### TEXT SEGMENT

Furthermore, it will be appreciated that, in addition to simulation components, the simulation 100 may comprise one or more “in-the-loop” components, which interact with the simulation 100 but are not under the control of the simulation 100. For example, as an alternative to simulating the driver, the simulation 100 could interact with a human driver (i.e. a human-in-the-loop).

Whilst the components are logically arranged in series such that the output from one component forms input to one or more other components, in some examples the execution of the components may not be carried out strictly in series. Instead, as would be appreciated by those skilled in the art, the components may be executed in parallel. It will be appreciated that simulations comprising cycles may be decomposed and ordered for execution as appropriate.

FIG. 1 further illustrates a machine cluster 200 configured to execute the simulation 100. The machine cluster 200 comprises a plurality of computer devices (e.g. servers) 201, each computer device 201 comprising at least one compute element (e.g. one or more of a central processing unit (CPU), graphics processing unit (GPU), Field-Programmable Gate Array (FPGA)) and a memory. The computer devices 201 are connected by a suitable network. In one example, the plurality of computer devices 201 are configured to execute one or more virtual machines (VMs) or containers.

The computer devices 201 of the machine cluster 200, and/or the VMs and containers thereof, are configured to execute one or more components 101-105 of the simulation 100. The machine cluster 200 may comprise distributed compute infrastructure (e.g. a Cloud).

Deployment of the simulation components 101-105 across the machine cluster 200 will now be discussed with reference to FIG. 2.

FIG. 2 shows an example process of deploying the simulation 100 across the machine cluster 200.

Firstly, in step S201, the simulation 100 is represented as a graph. It will be appreciated that the components 101-105 and the inputs/outputs effectively form a graph, with the components as the nodes of the graph and the inputs/outputs forming directed edges of the graph. Accordingly, a graph can be derived representing the simulation 100. In the description herein, the terms “node” and “component” are used interchangeably.

Next, in step S202, the computational performance of each node are estimated. This may involve determining an execution time of the node per time step of the simulation, scalability with multiple VMs, etc. The determined performance forms the weight of the node, such that more computationally expensive nodes are weighted more heavily.

### EXERCISE TASKS
(a) List the three types of hardware that the passage on the simulation and its machine cluster gives as examples of a compute element.
(b) In one to three sentences, explain why the passage on the simulation and its machine cluster says that a graph can be derived to represent the simulation.

### THE DATA
Surrogate-model predictions for real and hypothetical materials (not first-principles results).

Crystal	Functional	Remark	Work of interfacial separation [J/m2]
Mg<sub>2</sub>Sn(111) grown on ScAlO<sub>3</sub>(100)	ML-r2SCAN+rVV10	this method failed a lab check	1.0
SrS(100) grown on SrWO<sub>4</sub>(001)	ML-r2SCAN+rVV10	this method failed a lab check	0.7
GeAsSe(001) grown on Cu(111)	ML-r2SCAN+rVV10	this method failed a lab check	1.1
I4/mmm Pt2Si(101) on P-3m1 Hf2N2S(0001)	ML-r2SCAN+rVV10	this method failed a lab check	1.3
SiO<sub>2</sub>(110) [I-42d] grown on GdAlO<sub>3</sub>(110)	ML-r2SCAN+rVV10	this method failed a lab check	2.8
I-42m V3S(110) on Pm-3m CsCl(110)	ML-r2SCAN+rVV10	this method failed a lab check	0.6
Fm-3m TiN(100) on F-43m SiC(100), fit 4	ML-r2SCAN+rVV10	this method failed a lab check	3.1
Fm-3m HfN(100) on F-43m ZnS(110)	ML-r2SCAN+rVV10	this method failed a lab check	1.2
Ni<sub>3</sub>Ge(100) grown on SrS(100)	ML-r2SCAN+rVV10	this method failed a lab check	1.5
Pm-3m LiTl(110) on Pnma IrSi(011), fit 4	ML-r2SCAN+rVV10	this method failed a lab check	2.0
Rh(100) grown on ε-GaSe(0001)	ML-r2SCAN+rVV10	this method failed a lab check	1.2
MgAg(110) grown on AlTaO<sub>4</sub>(010)	ML-r2SCAN+rVV10	this method failed a lab check	1.1
I41/amd Sn(101) on P4/nmm LaCuOS(102), fit 3	ML-r2SCAN+rVV10	this method failed a lab check	0.7
Fm-3m ErSb(100) on Pa-3 FeS2(100)	ML-r2SCAN+rVV10	this method failed a lab check	1.1
Cu<sub>2</sub>CdSiTe<sub>4</sub>(110) grown on hexagonal CdS(10-10)	ML-r2SCAN+rVV10	this method failed a lab check	0.5
Im-3 IrP3(100) on Fm-3m BaO(100)	ML-r2SCAN+rVV10	this method failed a lab check	1.1
VNi<sub>3</sub>(101) grown on rhombohedral InSe(0001)	ML-r2SCAN+rVV10	this method failed a lab check	2.0
BiS<sub>2</sub>(10-1) grown on NaInS<sub>2</sub>(10-11)	ML-r2SCAN+rVV10	this method failed a lab check	0.6
Pm-3m RuAl(110) on I41/amd GdVO4(110)	ML-r2SCAN+rVV10	this method failed a lab check	1.3
Ta<sub>2</sub>AlC(0001) grown on trigonal Si<sub>3</sub>N<sub>4</sub>(10-10), lattice match 2	ML-r2SCAN+rVV10	this method failed a lab check	3.8
Fm-3m Fe3Si(111) on Pm-3m YbIn(100)	ML-r2SCAN+rVV10	this method failed a lab check	3.1
P42/mnm GeO2(100) on Fm-3m HfO2(110)	ML-r2SCAN+rVV10	this method failed a lab check	1.2
NiSi(011) grown on ScPt<sub>3</sub>(100)	ML-r2SCAN+rVV10	this method failed a lab check	4.2
HfN(100) grown on Bi<sub>2</sub>O<sub>2</sub>Se(101)	ML-r2SCAN+rVV10	this method failed a lab check	1.6
ScNbO<sub>4</sub>(110) grown on Ag<sub>3</sub>Sn(100)	ML-r2SCAN+rVV10	this method failed a lab check	0.7
Co<sub>2</sub>FeSi(110) grown on Ta<sub>6</sub>S(10-1)	ML-r2SCAN+rVV10	this method failed a lab check	3.8
Ti<sub>6</sub>O(0001) grown on Au(111)	ML-r2SCAN+rVV10	this method failed a lab check	4.3
I4/m Ti5Te4(110) on Pm-3n W(111)	ML-r2SCAN+rVV10	this method failed a lab check	2.6
F-43m InP(110) on R-3m LaCuO2(01-12)	ML-r2SCAN+rVV10	this method failed a lab check	0.7
Pnma YF3(010) on P4/mmm NbRu(101)	ML-r2SCAN+rVV10	this method failed a lab check	1.1
PbS(100) grown on MgF<sub>2</sub>(110)	ML-r2SCAN+rVV10	this method failed a lab check	0.4
RuAs<sub>2</sub>(101) grown on BaO<sub>2</sub>(001)	ML-r2SCAN+rVV10	this method failed a lab check	0.9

{"formula": "cubic As1 La4 P11 Ra1", "sg": "Pa-3, cubic", "case": "(201) face", "xc": "ML-RPBE", "E_ads(O) from RPBE [eV]": -0.72}
{"formula": "monoclinic Al2 Ba1 Pt2", "sg": "P2_1/c, monoclinic", "case": "neutral V_Pt center, Pt-rich conditions", "xc": "ML-r²SCAN", "ΔEf [eV]": 2.82}
{"formula": "amorphous silicon aluminum lanthanum oxynitride (Al/(Si+Al+La) = 0.13, La/(Si+Al+La) = 0.1, N/(N+O) = 0.36)", "xc": "ML-HSE06", "remark": "a learned potential made the glass", "predicted Eg including tail states [eV]": 4.45}
{"formula": "tetragonal Al1 Rh5 Sn2", "sg": "I4/mcm, tetragonal", "case": "(110) face", "xc": "ML-r²SCAN", "surface energy per unit area [J/m²]": 1.73}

Values estimated by a neural network for real and hypothetical materials.

Calculations on K₂BeSiS₄ (P2/c, monoclinic) (300 K) with ML-r2SCAN+rVV10 yield a lattice thermal conductivity of a polycrystal with 100 nm grains of 1.2 W/m·K.
With ML-r2SCAN+rVV10, we obtain for Cs₁₀Si₄Te₂Se (Cm, monoclinic) (300 K) a lattice thermal conductivity of a polycrystal with 100 nm grains of 0.33 W/m·K.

According to ML-DFT (r2SCAN), Y8Ru5 (C2/m) has a cell volume per atom of 23.9 Å^3/atom.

{"formula": "TiSe2 contact to GaTe monolayer", "xc": "ML-r2SCAN+rVV10 with HSE06 band edges", "remark": "this method failed a lab check", "φ_Bn [eV]": 1.7}
{"formula": "monolayer MoS2 on Td-WTe2", "xc": "ML-r2SCAN+rVV10 with HSE06 band edges", "remark": "this method failed a lab check", "φ_Bn [eV]": 0.5}
{"formula": "monolayer arsenene on Pt3Sn(111)", "xc": "ML-r2SCAN+rVV10 with HSE06 band edges", "remark": "this method failed a lab check", "φ_Bn [eV]": 0.7}
{"formula": "monolayer HfSe2 on Al(110)", "xc": "ML-r2SCAN+rVV10 with HSE06 band edges", "remark": "this method failed a lab check", "φ_Bn [eV]": 0.2}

A fitted model's guesses for materials that may not exist

tetragonal YSi$_{2}$(001)/cubic AlAs(100) interface, lattice match 3; ML-r²SCAN+rVV10 with HSE06 band edges (remark: this method failed a lab check); hole barrier: 0.9 eV
γ′-Cu$_{3}$Al(100)/rhombohedral RbTmO$_{2}$(0001) interface; ML-r²SCAN+rVV10 with HSE06 band edges (remark: this method failed a lab check; 4f levels left out); hole barrier: 0.7 eV
cubic HoTl(100)/stannite Cu$_{2}$CdSnTe$_{4}$(001) interface; ML-r²SCAN+rVV10 with HSE06 band edges (remark: this method failed a lab check; 4f levels left out); hole barrier: 0.2 eV
P63/mmc Ti(0001) on P21/m ZrSe3(001); ML-r²SCAN+rVV10 with HSE06 band edges (remark: this method failed a lab check); hole barrier: 1.1 eV
fcc Pd(111)/cubic MgTe$_{2}$(100) interface, lattice match 2; ML-r²SCAN+rVV10 with HSE06 band edges (remark: this method failed a lab check); hole barrier: 0.6 eV
I41md NbAs(001) on Fm-3m PbSe(110); ML-r²SCAN+rVV10 with HSE06 band edges (remark: this method failed a lab check); hole barrier: 0.4 eV
CsCl-type ThTe(110)/cubic GaSb(111)B interface, lattice match 2; ML-r²SCAN+rVV10 with HSE06 band edges (remark: this method failed a lab check); hole barrier: 0.2 eV
cubic TbHg(100)/cubic BaZrO$_{3}$(100) interface; ML-r²SCAN+rVV10 with HSE06 band edges (remark: this method failed a lab check; 4f levels left out); hole barrier: 4.5 eV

formula, space group, system, theory, remark, result
orthorhombic CaIr2Si2, Cmcm, -, ML-DFT (r2SCAN), -, heat capacity per unit mass at constant volume and 298 K 0.230 J/(g K)
C8H8Cl2O6, P21/c, neutral O vacancy, ML-r²SCAN+U, -, total magnetic moment change ΔM upon vacancy formation 0.003 μB
SiS, R3m, at 300 K, ML-r²SCAN+rVV10, -, C_V 1.70 MJ/(m³ K)
monoclinic MnP2S6, C2/m, at 300 K, ML-r²SCAN+rVV10, -, c-axis lattice thermal conductivity 2.63 W/m-K
orthorhombic ScGa3Mn2, Cmmm, -, ML-DFT (r2SCAN), -, interband imaginary permittivity ε″ at 1 eV 36.0
SnRh2Cu, R3m, -, ML-DFT (r2SCAN), -, hydrostatic bulk modulus 188 GPa
tetragonal LaPt3Ga, I4mm, -, ML-DFT (r2SCAN), -, width of the hyperbolic frequency range 0.000 eV
rhombohedral Mg4IrPt2, R-3m, -, ML-DFT (r2SCAN), -, longitudinal sound velocity 4.25 km/s
film of Au(111) on ScPO4(100) (zircon structure), -, -, ML-r²SCAN+rVV10, this method failed a lab check, Young–Dupré contact angle 127 °
Ca2LaCu3, Cmmm, -, ML-DFT (r2SCAN), -, real part of the dielectric function at 633 nm -3.0
Mg9Ga9Ru3Pt4Rh2, P-42m, -, ML-DFT (r2SCAN), -, interband imaginary permittivity ε″ at 5 eV 7.34
monoclinic ZnTeSe4, P2/m, -, ML-r²SCAN+rVV10, -, net magnetization 0.000 μB/atom
tetragonal Pd14CuAl, P4/mmm, -, ML-DFT (r2SCAN), -, interband imaginary permittivity ε″ at 5 eV 5.13
monoclinic Mg2Mn3Ga4O6, P2, -, ML-DFT (r2SCAN), -, V/N 12.7 A^3/atom
"Ge4As2Te7(0001)/hexagonal CdS(0001)B interface, lattice match 2", -, -, ML-r²SCAN+rVV10, -, interfacial dipole -0.58 eV
cubic TiNbPt4, F-43m, -, ML-DFT (r2SCAN), -, density of states at the Fermi level 0.72 per eV per atom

### TASK SOLUTIONS
(a)
- Central processing unit (CPU)
- Graphics processing unit (GPU)
- Field-Programmable Gate Array (FPGA)

(b) A graph can be derived because the components and the inputs/outputs effectively form one already. The components are the nodes of the graph, and the inputs/outputs form its directed edges.